Saint Maurice: martyr, black saint, Knight Commander of the Theban Legion and Patron Saint of the Holy Roman Empire

Saint Maurice (Moritz or Mauritius), pictured here with St Elmo, was the Knight Commander of the famous Roman Theban Legion in the 3rd century.

His Feast Day is 22 September.

The Legion, almost entirely composed of Christians, was ordered from Thebes in Egypt to Gaul to assist Maximian.

Marcus Aurelius Valerius Maximianus Herculius (c.250-c.310), commonly referred to as Maximian, was Caesar (junior Roman Emperor) from July 285 and Augustus (senior Roman Emperor) from 1 April 286 to 1 May 305. He shared the latter title with his senior co-emperor, Diocletian, and they made a formidable duo in persecuting Christians.

Maximian established his residence at Trier but spent most of his time on campaign. He spent the late summer of 285 suppressing the Bagaudae, rebels in Gaul. From 285 to 288 he fought against Germanic tribes along the Rhine frontier. Together with Diocletian, he ran a scorched earth campaign deep into the territory of the Alamanni tribes in 288, temporarily relieving the Rhenish provinces from the threat of Germanic invasion.


Bust of the Christian-persecuting Roman Emperor Diocletian


However, when Maximian ordered the Theban Legion to attack local Christians, they refused and Maximian ordered them to be punished with the savage punishment of decimation, whereby every tenth man was randomly executed.

More such orders followed but they still refused, encouraged by Maurice, and they were further punished. Finally, in response to their refusal to use violence against fellow Christians, Maximian ordered all the remaining members of the 6,600 strong Legion to be executed. This took place in Agaunum, which is now Saint Maurice-en-Valais, site of the Abbey of Saint Maurice-en-Valais, in Switzerland.

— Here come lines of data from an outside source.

Surrogate-model predictions

Q: What does ML-estimated HSE give for a germanium–manganese defect pair (GeTi–MnSr) in tetragonal STO (I4/mcm) (remark: shallow levels aren't counted)?
A: The (2+/+) level's depth below the conduction band minimum is 2.65 eV.

Task: estimate the estimated HSE result for Se on O's site next to Y on Hf's site in HfO2 (Pca21) (remark: shallow levels aren't counted).
Answer: (2-/3-) level relative to the valence band maximum 5.89 eV

Q: What does ML-HSE give for Fe on Si's site next to interstitial K in beta-Si3N4 (P63/m)?
A: The E_b (energy cost of separating the pair) for (Fe_{Si}–K_{i}) (q = -3) formed from Fe_{Si} (q = -2) + K_{i} (q = -1) is 0.14 eV.

Q: What does surrogate r²SCAN give for interstitial palladium (Pd_{i}) diffusion in garnet YAG (Ia-3d) (2+ charge state)?
A: The migration barrier is 0.9 eV.

Q: What does surrogate HSE give for a manganese–oxygen defect pair (MnMo–OS) in 2H-molybdenum disulphide?
A: The E_b (energy cost of separating the pair) for (Mn_{Mo}–O_{S}) (q = 0) formed from Mn_{Mo} (q = 0) + O_{S} (q = 0) is 0.09 eV.

Task: estimate the ML-r²SCAN result for interstitial titanium (Ti_{i}) diffusion in bixbyite indium(III) oxide (Ia-3) (2+ charge state).
Answer: migration barrier 1.51 eV

Q: What does surrogate HSE give for an oxygen–cobalt defect pair (O_{S}–Co_{i}) in tungstenite (tungsten disulfide) (P6_3/mmc)?
A: The E_b (energy cost of separating the pair) for (O_{S}–Co_{i}) (q = 0) formed from O_{S} (q = 0) + Co_{i} (q = 0) is 0.11 eV.

Task: estimate the surrogate HSE result for an antimony–tantalum defect pair (SbLa–TaAl) in rhombohedral perovskite LAO.
Answer: E_b (energy cost of separating the pair) for E_F at the VBM -0.22 eV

In the East of Switzerland is another St Moritz, the famous skiing resort, also named after St Maurice of Agaunum.

Near Agaunum, in a place still identifiable as a former temple to Mercury, god of travellers, a revelation led to the discovery of the bones of the Agaunum martyrs during the time of Theodore, Bishop of Octodurus (now Martigny), who was in office in 350 AD.

Their martyrology was written by Eucherius, Bishop of Lyon, who died in 494 AD.

He wrote:

"We often hear, do we not, a particular locality or city is held in high honour because of one single martyr who died there, and quite rightly, because in each case the saint gave his precious soul to the most high God. How much more should this sacred place, Agaunum, be reverenced, where so many thousands of martyrs have been slain, with the sword, for the sake of Christ."

The actual site of the martyrdom (or of the cache of bones) was pointed out to pilgrims as the "true place" the vrai lieu, a name it still carries, as Verroliez.

In 515, the basilica on the site became the centre of a monastery built on land donated by Sigismund of Burgundy, the first king of the Burgundians to convert from Arianism to Catholic Christianity.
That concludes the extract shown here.